The richest part of the collection is the General Correspondence series. The letters are longer and more numerous after 1948, when Cain was married to former opera singer Florence Macbeth and moved to Hyattsville, Maryland. Among the correspondents are Charles Angoff, E. Manchester Boddy, Joan Crawford, Ruth Goetz, Allan Nevins, Seán O'Faoláin, Samson Raphaelson and Dorshka (Dorothy Wegman) Raphaelson, Edward G. Robinson, Laurence Stallings, Barbara Stanwyck, Rebecca West, and Katharine Sergeant Angell White and E. B. White. In later years, Cain wrote frequently about the giants of literature he had met -- Ernest Hemingway, F. Scott Fitzgerald, William Faulkner, Sinclair Lewis, and Michael Arlen. Among a younger generation of writers with whom he corresponded were Tom Wolfe (a Cain revivalist), David Madden, Gore Vidal, and Joyce Carol Oates. Also in the collection are the letters of Huntington Cairns, Raymond Chandler, James T. Farrell, Wolcott Gibbs, La Nora Griffith, Arthur Hornblow (1893-1976), Paul Hume, E. J. Kahn, Constance Cummings Levy, Carey McWilliams, Gilbert Malcolm, Morris Markey, Hamilton Owens, Wheeler Sammons, Robert B. Sinclair, and Edmund Wilson.

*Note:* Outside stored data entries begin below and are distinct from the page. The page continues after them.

{"formula": "the fourth transition state in the aqueous cleavage of the Si-N bond of Si(NH2)(OH)2-NH2 (a cluster model of silicon nitride) by OH⁻", "case": "3 further explicit waters, etchant at 1 mol/L, associative path; at this point: H transfer", "xc": "B3LYP-D4/C-PCM", "length of the Si–N bond to the leaving group [Å]": 1.893, "unsigned wavenumber of the imaginary mode [1/cm]": 1039}
{"formula": "amorphous SiO2 with Si-bound CH3 groups at an areal density of 4.1 nm⁻²", "case": "(cyclopentadienyl)tris(dimethylamido)hafnium adsorbed, A = 1.45 nm² per cell", "xc": "transition-state theory on HSE06-D3(BJ)//r²SCAN+rVV10", "remark": "not checked against measurements; one patch of a glass that a learned potential made; the slab may have a lower form", "molecular desorption activation energy from the local Arrhenius slope at 250 °C [eV]": 0.78, "lg(k_des/s⁻¹), molecular desorption, T = 150 °C": 9.3, "lg(k_des/s⁻¹), molecular desorption, T = 250 °C": 11.1, "lg(k_des/s⁻¹), molecular desorption, T = 350 °C": 12.3, "lg(k_des/s⁻¹), molecular desorption, T = 450 °C": 13.2}
{"formula": "adsorbate-free Ru(0001)", "case": "intact adsorbed Hf(NEtMe)4, at a coverage of 0.63/nm²", "xc": "r²SCAN on r²SCAN+rVV10 geometries", "work function with the adsorbate present [eV]": 3.41}
{"formula": "SiHCl2 + SiCl4 abstraction channel of the gas-phase SiHCl3 + SiCl3 reaction", "xc": "ωB97X-D3(BJ)", "newly formed Si–Cl bond distance in product 2 [Å]": 2.02, "BO_Mayer(Si–Cl) of the new bond in product 2": 1.25, "Si Hirshfeld charge (product 2) [e]": 0.34}
{"formula": "amorphous In-Ga-Zn oxide (In:Ga:Zn = 1:1:2)", "case": "Ga atom (bonded to 4 O; 3.58 Å from the defect) at an O vacancy (charge 0; the missing O was bonded to 1 In and 3 Zn; nearest metals In at 1.6 Å, Zn at 1.8 Å, Zn at 2.3 Å, Zn at 2.4 Å and Ga at 3.6 Å)", "xc": "DFT-r2SCAN", "remark": "such values missed their lab check; a learned potential made the glass", "⁷¹Ga QCC (C_Q) [MHz]": -17.8, "asymmetry η_Q of the quadrupole coupling tensor": 0.77}
{"formula": "the reaction Mo(PF3)3* → Mo(PF3)2* + PF3* on Mo(110)", "xc": "optB88-vdW//rev-vdW-DF2", "remark": "the same calculation in rev-vdW-DF2 missed its lab check; the saddle is mainly another motion than the bond's breaking", "intrinsic activation energy of the surface step, from the adsorbed reactant [eV]": 0.33}
{"formula": "a-Si3N4 with an areal density of 4.3 per nm² for NH2 and 4.3 per nm² for NH", "case": "(cyclopentadienyl)tris(dimethylamido)hafnium adsorbed on a full inhibitor layer of trichloro(propyl)silane (bound by Si(nPr)Cl3 + H* → SiC3H7Cl2* + HCl; 2.6 per nm²), less one molecule per cell,, A = 1.16 nm² per cell", "xc": "r²SCAN+rVV10", "remark": "not checked against measurements; one patch of a glass that a learned potential made; the slab has a lower form", "adsorption energy for molecular (undissociated) adsorption, negative if favourable [eV]": -0.72}
{"formula": "gaseous GeO(OH)2", "case": "name: dihydroxooxogermanium", "xc": "ωB97M-V//ωB97X-D3(BJ)", "O 2p weight in the hole orbital created by vertical ionization [%]": 94, "Ge 4p weight in the hole orbital created by vertical ionization [%]": 4, "root-mean-square (RMS) radius of the orbital from which the electron is removed in vertical ionization [Å]": 1.2}
{"formula": "diamond cubic Si", "sg": "Fd-3m", "case": "interstitial C next to interstitial H, charge 0, C1 symmetry", "xc": "RPBE at r²SCAN's lattice", "d(C–H) at the defect (64-atom host supercell, 1 k-point) [Å]": 1.106}
{"formula": "O vacancy in amorphous In–Ga–O with a cation ratio In:Ga of 1:1", "case": "sample #3 (180 atoms), Fermi level at the CBM, relative to ½O2", "xc": "DFT-HSE06", "remark": "a learned potential made the glass; not checked against measurements; corrected for the glass's own relaxation", "site-minimum formation energy, charge +2 [eV]": 1.74}
{"formula": "zero-bias MIM junction of FE Hf0.5Zr0.5O2(111) (Pca2_1) with Ru(0001) on both sides", "case": "6 cation planes thick, ordered alloy, hcp Ru strained to fit the film, abrupt single-domain model, polarization counted from cubic fluorite, with 1/2 N added for each outermost cation at its top interface", "xc": "LDA on r²SCAN+rVV10 geometries", "remark": "not checked against measurements; such voltages were far off in lab checks, mostly with the wrong sign", "built-in voltage V_bi (top minus bottom electron barrier, D = 0) [V]": 0.17}
{"formula": "monoclinic hafnium(IV) oxide", "sg": "P2_1/c", "case": "Vac_O–C_O, q = +4, at one 4-coordinate O site and one 3-coordinate O site, point group C1", "xc": "HSE06 at r²SCAN's lattice", "average C–O bond length over 2 bonds to the defect C [Å]": 1.486}
{"formula": "wurtzite AlN alloyed with Nd at 4.17% of the cation sites", "case": "zero stress, one Al46Nd2N48 special quasirandom structure (SQS)", "xc": "r²SCAN+rVV10", "remark": "this method missed its lab check", "ε_xx^∞ (x ⊥ c)": 4.41, "out-of-plane optical dielectric constant (parallel to c)": 4.57}
{"formula": "H at an interstitial site in low-density amorphous InGaZnO4, ρ = 5.53 g cm⁻³", "case": "site average", "xc": "DFT-r2SCAN", "remark": "a learned potential made the glass; probably too shallow; leaves out levels buried in the valence band, so may be too shallow", "position of the filled H Kohn–Sham state relative to the CBM at charge -1 [eV]": -1.11}
{"formula": "the gas-phase ion-pair formation e⁻ + Ru(EtCp)Me(CO)2 → RuMe(CO)2⁺ + EtCp⁻ + e⁻", "xc": "ωB97M-V//ωB97X-D3(BJ)", "remark": "not checked against measurements", "thermodynamic threshold energy at 0 K [eV]": 9.68}
{"formula": "interstitial H2 molecule in amorphous In-Ga-Zn oxide (In:Ga:Zn = 2:3:1)", "case": "E_F at the CBM, relative to H2 gas", "xc": "DD-PBE0", "remark": "a learned potential made the glass; not checked against measurements", "σ(E_form) over void-adjacent sites (intact H2, q = 0) [eV]": 0.15}
{"formula": "gas-phase reaction LaCl3(PMe3) → LaCl3 + PMe3", "xc": "ωB97M(2)//PBE0-D3(BJ)", "remark": "not checked against measurements", "bond dissociation enthalpy, ΔH_298 [kJ/mol]": 118.4}
{"formula": "initially bare Al(110), after adsorbing 8.9 O per nm²", "case": "reaction H2O(g) → O(surface) + H2(g), 0.90 nm² cell", "xc": "r²SCAN+rVV10", "remark": "this method missed its lab check; a rebuilt layer, which a real surface needn't reach", "mean reaction energy between zero coverage and this coverage [eV]": -2.32}
{"formula": "Al(N(CH3)2)3 adsorbed on Al-terminated RuAl(100)", "xc": "r²SCAN+rVV10//rev-vdW-DF2", "remark": "the same calculation in rev-vdW-DF2 missed its lab check", "ΔE_ads (negative for stable adsorption) [eV]": -3.12, "E_f (vs. Al(s), CH4(g), NH3(g), H2(g)) [eV]": 2.61}
{"formula": "amorphous In-Ga-Zn oxide (In:Ga:Zn = 1:2:1)", "case": "In atom (neighbours O at 2.10, 2.10, 2.15, 2.29 and 2.52 Å; nearest metal Ga at 2.90 Å; 4.45 Å from the defect) at an O vacancy holding one H (charge 0; as H on metal; the missing O was bonded to 1 In, 1 Ga and 1 Zn; nearest metals In at 2.0 Å, Zn at 2.1 Å, Ga at 2.5 Å, Ga at 3.2 Å and Zn at 3.5 Å)", "xc": "HSE06 on r²SCAN geometries", "remark": "not checked against measurements; a learned potential made the glass; this method's Ga and In couplings were 30 to 70% too small in two measured radicals; the isotropic part lacks core polarization; this form is never the stable one in HSE06", "Fermi contact term for ¹¹⁵In [MHz]": 1365, "¹¹⁵In HFCC (smallest-magnitude principal component) [MHz]": 1304, "intermediate-magnitude principal value of the ¹¹⁵In hyperfine tensor [MHz]": 1308, "¹¹⁵In hyperfine coupling tensor principal component (largest in magnitude) [MHz]": 1482}
{"formula": "SH-decorated oxygen vacancy close to the a-SiO2/a-InGaZnO4 interface in model 2", "case": "depth in a-InGaZnO4 = 0.5 Å, relative to interface 1", "xc": "DFT-r2SCAN", "remark": "one site in one model; includes a wider rearrangement of the stack; a lower structure may be missing; the passivant doesn't stay bonded at the defect; not checked against measurements", "binding energy relative to an isolated SH radical (positive if bound) with the Fermi level at the valence band maximum of amorphous InGaZnO4 [eV]": 2.49, "SH binding energy referenced to the isolated radical (Fermi level at the center of the amorphous InGaZnO4 bandgap, positive if favorable) [eV]": 3.24, "binding energy relative to an isolated SH radical (positive if bound) with the Fermi level at the conduction band minimum of amorphous InGaZnO4 [eV]": 4.00}
{"formula": "I abstraction from SiI3OCH(CH2N(CH3)2)(CH3)* by the Si-terminated NiSi2(111) surface to give SiI2OCH(CH2N(CH3)2)(CH3)* and I*", "xc": "harmonic transition-state theory on r²SCAN+rVV10//rev-vdW-DF2", "remark": "the same calculation in rev-vdW-DF2 missed its lab check on barriers", "decadic logarithm of the forward rate coefficient in s⁻¹ at 200 °C": 9.0, "decadic logarithm of the forward rate coefficient in s⁻¹ at 300 °C": 9.7, "decadic logarithm of the forward rate coefficient in s⁻¹ at 400 °C": 10.3, "log₁₀(k_−1/s⁻¹), reverse step, per site with θ = 1 for each reacting adsorbate, T = 300 °C": -1.8, "reactive sticking coefficient at 300 °C (log10)": 0.0}
{"formula": "gas-phase dissociation Me2SO2 → CH3SO2 + CH3", "case": "parent molecule: dimethyl sulfone", "xc": "B2GP-PLYP-D3(BJ)//ωB97X-D3(BJ)", "remark": "not checked against measurements", "dissociation energy at 0 K [eV]": 2.90}
{"formula": "the aqueous cleavage of the Si-Ge bond of Si(OSiH3)(GeH3)2-GeH3 (a cluster model of SiGe under its native oxide) by HF2⁻", "case": "3 further explicit waters, etchant at 1 mol/L, associative path", "xc": "LC-ωPBE-D3(BJ)/SMD//B3LYP-D4", "remark": "this method missed its lab check", "reactant-complex free energy at 25 °C, referenced to the free reactants [kJ/mol]": 34.5, "G(TS1) − ΣG(isolated reactants) at 25 °C (Si–F bond formation and 2 H transfers) [kJ/mol]": 50.4, "Gibbs energy change from the separated reactants to the first intermediate (adduct) at 25 °C [kJ/mol]": 50.0, "ΔG(separated reactants → Int2) at 25 °C, with the bond cleaved and a new substituent on the central atom [kJ/mol]": 74.1, "G_rel of TS3 (Si–F formation + H transfer, 25 °C, zero at isolated reactants) [kJ/mol]": 85.6, "relative Gibbs energy of IM3 at 25 °C (bond broken, new group bound to the center, separated reactants = 0) [kJ/mol]": 78.8}
{"formula": "gaseous SiH(NHtBu)", "case": "name: (tert-butylamido)hydridosilicon", "xc": "B2GP-PLYP-D3(BJ)//ωB97X-D3(BJ)", "remark": "not checked against measurements; more diffuse functions might bind the anion more; the ion is at best metastable", "EA (adiabatic) [eV]": -0.06, "vertical photodetachment energy of the anion [eV]": 0.12}
{"formula": "Rh (elemental rhodium)", "sg": "Fm-3m", "case": "free-standing 0.95 nm thick (100) film, 5 monolayers", "xc": "PBEsol on rescaled r²SCAN geometries", "remark": "this method missed its lab check on elements' work functions", "work function [eV]": 5.23}
{"formula": "coherently strained V film on a WS2 monolayer", "case": "2 ML thick", "xc": "r²SCAN+rVV10", "work function [eV]": 3.47, "nearest-neighbor distance from the first layer to substrate S [Å]": 2.39, "atoms-in-molecules (AIM) charge per atom of the first layer [e]": 0.47, "top-layer spin magnetic moment per atom (Hirshfeld, absolute value) [μB]": 2.63, "d-band center of the topmost atomic layer (E_F = 0) [eV]": 0.77}
{"formula": "single Sn adatom on freestanding single-layer h-BN with an B-centred tetravacancy (central B and its three neighbours removed)", "case": "adsorption geometry, 68-atom sheet under periodic boundary conditions", "xc": "r²SCAN+rVV10", "energy of the highest occupied state referenced to the atom-side vacuum level [eV]": -3.86, "absolute LUMO level on the vacuum scale, atom side [eV]": -2.78}
{"formula": "LuSi (lutetium monosilicide)", "sg": "Cmcm", "case": "jump of one host Lu atom into a neighboring Lu vacancy, jump distance 3.75 Å, fractional displacement (0, 0, -1)", "xc": "RPBE", "remark": "not checked against measurements", "saddle-point energy relative to the initial state [eV]": 3.24}
{"formula": "bond scission in SiI2CH3* giving CH3* and SiI2* on C49-TiSi2(021) terminated by Si atoms (lattice constants a < c < b)", "xc": "harmonic transition-state theory on optB88-vdW//rev-vdW-DF2", "remark": "the same calculation in rev-vdW-DF2 missed its lab check on barriers; an adsorbate has partly split; further bonds break past the saddle", "log₁₀(k_−1/s⁻¹), reverse step, per site with θ = 1 for each reacting adsorbate, T = 300 °C": -3.6}
{"formula": "rutile tin(IV) oxide", "case": "point defect N_O, defect charge of -1", "xc": "DFT-PBEsol", "smallest eigenvalue of the on-site force-constant matrix of N [eV/Å²]": 2.6, "N self-force constant in the principal direction of intermediate stiffness [eV/Å²]": 22.5, "maximum principal value of the onsite force-constant tensor Φ_ii of the nitrogen atom [eV/Å²]": 33.2}
{"formula": "gas-phase dissociative ionization e⁻ + 1,3-C4H6 → CH2CHCCH2⁺ + H + 2 e⁻", "case": "parent molecule: 1,3-butadiene", "xc": "CCSD(T)//ωB97X-D3(BJ)", "thermodynamic threshold energy at 0 K [eV]": 11.84}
Computed values

- hexagonal Ge1 N1 Zr2 in P6₃/mmc, cobalt at an interstitial site: DFT (r2SCAN) binding energy of one added Co atom -0.41 eV, volume that one added Co atom takes up 8.2 Å³, change of the cell's net moment with one Co atom added 0.00 μB
- tetragonal cerium(IV) silicate in I4₁/amd: HSE06 (on a learned potential's structures, which DFT didn't relax again where its forces were small, with any size correction from that potential's own relaxations, and in HSE06's lattice) migration barrier for interstitial H along the easiest path, by HSE06 0.373 eV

Another topic reflected in these papers is the business aspect of Cain's more than four decades in the writing trade, as documented in income tax records, royalty statements, and correspondence with publishing concerns and agents such as Alfred A. Knopf, Inc., H. N. Swanson, Inc., and Harold Ober Associates. The correspondence with Knopf (both Alfred and Blanche) is personal as well as professional, chronicling Cain's progress as a writer. In the 1940s he led a controversial fight to protect authors' rights and earnings through a centralized authority that would represent writers in the courts, in contract negotiations, and in congressional legislation. Information on this effort is located throughout the General Correspondence. In the Legal File are documents regarding a law suit against Cain for alleged plagiarism, a case he won, and some material pertaining to obscenity cases that plagued him and other writers of the 1930s and 1940s.
Cain was married four times. There is a substantial amount of correspondence with his second and third wives, Elina Sjöstedt Tyszecka and Aileen Pringle, a silent-screen star, but the largest portion of the family papers concerns his fourth wife Florence Macbeth's singing career and the personal and financial papers from her previous marriage. Another topic of importance is Washington College, Chestertown, Maryland, where Cain studied and taught and where his father, James William Cain, was president. The elder Cain wrote an unpublished manuscript on the financial history of the United States that his son donated to the Library of Congress as a separate collection.